Colonel in the 7th Madras Cavalry in 1858 and a keen amateur photographer, Hooper was seconded from his military duties in order to photograph a series of ethnographical images in the Central Provinces of India. Produced in 8 volumes by subscription between 1868 – 1875, ‘The People of India’ contained much of Hooper’s work and that of many other photographers. His photo-montage work illustrating tiger hunting was produced ca. 1872 and Hooper photographed the victims of the Madras Famine in c1878. Heading the Burma Expeditionary Force as Provost Marshal he photographed the campaign and his album ‘a Series of One Hundred Photographs’ was published in 1887. In 1886 a court of enquiry (IOR/L/MIL/3/960) was held into the extortion of evidence and his involvement in photographing a group of dacoits in Mandalay at the time of their execution by firing squad.

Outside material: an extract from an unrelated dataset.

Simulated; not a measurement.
{"material": "Al in Ru", "family": "solutes and basal stacking faults in ruthenium and titanium", "design": {"metal": "Ru", "solute": "Al"}, "subject": "A solute's effect on the basal stacking fault I₂ of an hcp metal", "method": "The DFT code: r²SCAN with PAW at 420 eV and Gaussian smearing of 0.2 eV, extrapolated to none. Periodic stacks of six basal layers of four atoms, with and without the intrinsic fault I₂, have their atoms relaxed in a fixed cell, on a mesh of 17×17×6 k-points in Ru and 15×15×6 in Ti. A solute's volume comes from the stress in a crystal of 96 atoms, which the learned potential PET-OMat (for Ru) or PET-MAD (for Ti) relaxes first. V, Cr, Mn, Fe and Co are given a starting spin. If that potential finds that a rattle lowers any stack with the solute, all four start from its rattled minima, on a coarser mesh.", "check_against_measurements": {"summary": "No measured slope was found for any hcp metal, so the checks are on others. Five solutes' slopes in Cu and Ag were off by 60% of their size, and the ratio between two pure fcc metals' faults by about 30%. A sixth slope, of Mg in Al (Kritzinger 1967), whose measured change is within its own error, was missed by 36 mJ/m² for each at.%. The one hcp metal with a measured fault, Co, came out with the wrong sign (−75 mJ/m², against 27, Korner 1983), and so isn't offered.", "properties": {"slope of the stacking-fault energy": {"bar": "unchecked", "least_change_taken_as_resolved": "20 mJ/m² per at.%"}}}, "limits": "All is at 0 K. The solute takes the place of a metal atom and lies at random, so it doesn't gather at the fault, and whether it would dissolve or precipitate isn't tested. Each solute has six images of itself two bond lengths away in its layer, with their spins parallel, and the slope is that between 0 and 4.2 at.%. A solute with spin starts from one state in each cell, and no lower one is sought.", "values": [{"property": "volume that one dissolved atom adds", "value": 0.662, "unit": "Å³"}, {"property": "stacking-fault energy of the pure metal", "value": 702.062, "unit": "mJ/m²"}, {"property": "slope of the stacking-fault energy", "value": -33.702, "unit": "mJ/m² per at.%"}], "report": "Ru is hcp here, with a = 2.704 Å, c = 4.262 Å and a bulk modulus of 339 GPa.\nIn the grain, Al (in place of one Ru, 12 neighbours at 2.67–2.72 Å and the next at 3.78) changes the volume by +0.66 Å³, or +5% of one Ru atom's. The learned potential PET-OMat relaxed that cell, and r²SCAN relaxed it further.\nAt 0 K, the intrinsic stacking fault of pure Ru costs 702.1 mJ/m². With Al as a quarter of the first, second or third layer from the fault, it costs 486.8, 528.8 or 669.3. Their mean, 561.6, stands for a random solution of 4.2 at.%, at that solution's own volume, so each at.% changes the fault's energy by -33.70 mJ/m².", "cells": [{"cell": "clean grain", "k_mesh": [5, 5, 5], "energy_eV": -565507.420461315, "stress_GPa": [[-0.1759, 0.0, -0.0], [0.0, -0.1759, -0.0], [-0.0, -0.0, -0.1115]], "total_site_moment_bohr_magnetons": 0.0, "start_made_by": "the ideal lattice", "start_angstrom": {"symbols": ["Ru", "Ru", "Ru", "Ru", "Ru", "Ru", "Ru", "Ru", "Ru", "Ru", "Ru", "Ru", "Ru", "Ru", "Ru", "Ru", "Ru", "Ru", "Ru", "Ru", "Ru", "Ru", "Ru", "Ru", "Ru", "Ru", "Ru", "Ru", "Ru", "Ru", "Ru", "Ru", "Ru", "Ru", "Ru", "Ru", "Ru", "Ru", "Ru", "Ru", "Ru", "Ru", "Ru", "Ru", "Ru", "Ru", "Ru", "Ru", "Ru", "Ru", "Ru", "Ru", "Ru", "Ru", "Ru", "Ru", "Ru", "Ru", "Ru", "Ru", "Ru", "Ru", "Ru", "Ru", "Ru", "Ru", "Ru", "Ru", "Ru", "Ru", "Ru", "Ru", "Ru", "Ru", "Ru", "Ru", "Ru", "Ru", "Ru", "Ru", "Ru", "Ru", "Ru", "Ru", "Ru", "Ru", "Ru", "Ru", "Ru", "Ru", "Ru", "Ru", "Ru", "Ru", "Ru", "Ru"], "cell": [[10.8148, 0.0, 0.0], [-5.4074, 9.365892, 0.0], [0.0, 0.0, 12.7848]], "positions": [[0.0, 0.0, 0.0], [0.0, 1.560982, 2.1308], [0.0, 0.0, 4.2616], [0.0, 1.560982, 6.3924], [0.0, 0.0, 8.5232], [0.0, 1.560982, 10.654], [-1.35185, 2.341473, 0.0], [-1.35185, 3.902455, 2.1308], [-1.35185, 2.341473, 4.2616], [-1.35185, 3.902455, 6.3924], [-1.35185, 2.341473, 8.5232], [-1.35185, 3.902455, 10.654], [-2.7037, 4.682946, 0.0], [-2.7037, 6.243928, 2.1308], [-2.7037, 4.682946, 4.2616], [-2.7037, 6.243928, 6.3924], [-2.7037, 4.682946, 8.5232], [-2.7037, 6.243928, 10.654], [-4.05555, 7.024419, 0.0], [-4.05555, 8.585401, 2.1308], [-4.05555, 7.024419, 4.2616], [-4.05555, 8.585401, 6.3924], [-4.05555, 7.024419, 8.5232], [-4.05555, 8.585401, 10.654], [2.7037, 0.0, 0.0], [2.7037, 1.560982, 2.1308], [2.7037, 0.0, 4.2616], [2.7037, 1.560982, 6.3924], [2.7037, 0.0, 8.5232], [2.7037, 1.560982, 10.654], [1.35185, 2.341473, 0.0], [1.35185, 3.902455, 2.1308], [1.35185, 2.341473, 4.2616], [1.35185, 3.902455, 6.3924], [1.35185, 2.341473, 8.5232], [1.35185, 3.902455, 10.654], [0.0, 4.682946, 0.0], [0.0, 6.243928, 2.1308], [0.0, 4.682946, 4.2616], [0.0, 6.243928, 6.3924], [0.0, 4.682946, 8.5232], [0.0, 6.243928, 10.654], [-1.35185, 7.024419, 0.0], [-1.35185, 8.585401, 2.1308], [-1.35185, 7.024419, 4.2616], [-1.35185, 8.585401, 6.3924], [-1.35185, 7.024419, 8.5232], [-1.35185, 8.585401, 10.654], [5.4074, 0.0, 0.0], [5.4074, 1.560982, 2.1308], [5.4074, 0.0, 4.2616], [5.4074, 1.560982, 6.3924], [5.4074, 0.0, 8.5232], [5.4074, 1.560982, 10.654], [4.05555, 2.341473, 0.0], [4.05555, 3.902455, 2.1308], [4.05555, 2.341473, 4.2616], [4.05555, 3.902455, 6.3924], [4.05555, 2.341473, 8.5232], [4.05555, 3.902455, 10.654], [2.7037, 4.682946, 0.0], [2.7037, 6.243928, 2.1308], [2.7037, 4.682946, 4.2616], [2.7037, 6.243928, 6.3924], [2.7037, 4.682946, 8.5232], [2.7037, 6.243928, 10.654], [1.35185, 7.024419, 0.0], [1.35185, 8.585401, 2.1308], [1.35185, 7.024419, 4.2616], [1.35185, 8.585401, 6.3924], [1.35185, 7.024419, 8.5232], [1.35185, 8.585401, 10.654], [8.1111, 0.0, 0.0], [8.1111, 1.560982, 2.1308], [8.1111, 0.0, 4.2616], [8.1111, 1.560982, 6.3924], [8.1111, 0.0, 8.5232], [8.1111, 1.560982, 10.654], [6.75925, 2.341473, 0.0], [6.75925, 3.902455, 2.1308], [6.75925, 2.341473, 4.2616], [6.75925, 3.902455, 6.3924], [6.75925, 2.341473, 8.5232], [6.75925, 3.902455, 10.654], [5.4074, 4.682946, 0.0], [5.4074, 6.243928, 2.1308], [5.4074, 4.682946, 4.2616], [5.4074, 6.243928, 6.3924], [5.4074, 4.682946, 8.5232], [5.4074, 6.243928, 10.654], [4.05555, 7.024419, 0.0], [4.05555, 8.585401, 2.1308], [4.05555, 7.024419, 4.2616], [4.05555, 8.585401, 6.3924], [4.05555, 7.024419, 8.5232], [4.05555, 8.585401, 10.654]]}, "relaxed_by_dft_angstrom": {"symbols": ["Ru", "Ru", "Ru", "Ru", "Ru", "Ru", "Ru", "Ru", "Ru", "Ru", "Ru", "Ru", "Ru", "Ru", "Ru", "Ru", "Ru", "Ru", "Ru", "Ru", "Ru", "Ru", "Ru", "Ru", "Ru", "Ru", "Ru", "Ru", "Ru", "Ru", "Ru", "Ru", "Ru", "Ru", "Ru", "Ru", "Ru", "Ru", "Ru", "Ru", "Ru", "Ru", "Ru", "Ru", "Ru", "Ru", "Ru", "Ru", "Ru", "Ru", "Ru", "Ru", "Ru", "Ru", "Ru", "Ru", "Ru", "Ru", "Ru", "Ru", "Ru", "Ru", "Ru", "Ru", "Ru", "Ru", "Ru", "Ru", "Ru", "Ru", "Ru", "Ru", "Ru", "Ru", "Ru", "Ru", "Ru", "Ru", "Ru", "Ru", "Ru", "Ru", "Ru", "Ru", "Ru", "Ru", "Ru", "Ru", "Ru", "Ru", "Ru", "Ru", "Ru", "Ru", "Ru", "Ru"], "cell": [[10.8148, 0.0, 0.0], [-5.4074, 9.365892, 0.0], [0.0, 0.0, 12.7848]], "positions": [[-0.0, -0.0, -0.0], [0.0, 1.560982, 2.1308], [-0.0, -0.0, 4.2616], [0.0, 1.560982, 6.3924], [-0.0, -0.0, 8.5232], [0.0, 1.560982, 10.654], [-1.35185, 2.341473, -0.0], [-1.35185, 3.902455, 2.1308], [-1.35185, 2.341473, 4.2616], [-1.35185, 3.902455, 6.3924], [-1.35185, 2.341473, 8.5232], [-1.35185, 3.902455, 10.654], [-2.7037, 4.682946, -0.0], [-2.7037, 6.243928, 2.1308], [-2.7037, 4.682946, 4.2616], [-2.7037, 6.243928, 6.3924], [-2.7037, 4.682946, 8.5232], [-2.7037, 6.243928, 10.654], [-4.05555, 7.024419, -0.0], [-4.05555, 8.585401, 2.1308], [-4.05555, 7.024419, 4.2616], [-4.05555, 8.585401, 6.3924], [-4.05555, 7.024419, 8.5232], [-4.05555, 8.585401, 10.654], [2.7037, -0.0, -0.0],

For an account of the scandal of Colonel Hooper photographing the execution of the dacoits in Mandalay see:
 
Geary, Grattan, 1886, Burma, after the conquest: viewed in its political, social, and commercial aspects, from Mandalay (London: Sampson Low, Marston, Searle & Rivington), p.241-243
 
The second instance which may be adduced is that in which the too curious use of the photographic camera added an unseemly element to military executions in Mandalay. Being desirous of getting photographs of the prisoners' attitudes and expressions at the moment the bullets struck them, the Provost-Marshal set up a photographic camera in a convenient position when the dread words of command, "Ready! Present" were given. The discharge was then delayed for a few minutes while the camera was brought to bear on the doomed men; the focus attained, the signal was given, the bullets struck the waiting men; the negatives were secured. This procedure probably did not add perceptibly to the suffering of the men expecting momentarily the fatal bullets; but there is something unpleasant and almost sinister at the coolness and deliberation with which the action of the tragedy was suspended in order that a scientific record might be taken of the effect, physical and moral, of the shock of bullets, on the persons of defenceless and despairing men. Lord Dufferin at Calcutta and the Ministers in England shared the indignation of Mr. Bernard, when they came to know what had been done. The then Secretary of State, Lord Randolph Churchill, at once telegraphed instructions that grave and immediate action should be taken with regard to the officer concerned. His successor ordered that the Provost Marshal should be tried by Court-martial. But no one supposes that statesmen and administrators, accustomed to recognise and respect the rights of humanity, would fail to reprobate acts of the kind. The fatal thing is that such acts under certain circumstances become inevitable under a natural law, which ordains that the practice of cruelty makes even merciful men cruel, dulling the moral sense until it is impossible to draw the line with any precision between what is legitimate and what is not.
 
It is fair to say that Colonel Hooper has the reputation of being a very good officer, and that the desire to photograph the Burmese when struck by bullets is attributed, not to any inhumanity, but to what may almost be regarded as a passion for securing an indelible record of human expression at the supreme moment. It is related of him that on one occasion when a sepoy went shooting at large at his officers and comrades, he ran out with a photographic apparatus and brought it to bear upon the sepoy, who was in the act of taking aim at him. The homicidal soldier was struck at the instant by a bullet from another sepoy, and Colonel Hooper obtained his negative. At the battle of Minelah the gallant officer carried his camera under fire, so that it might be available for the record of any exceptional incident.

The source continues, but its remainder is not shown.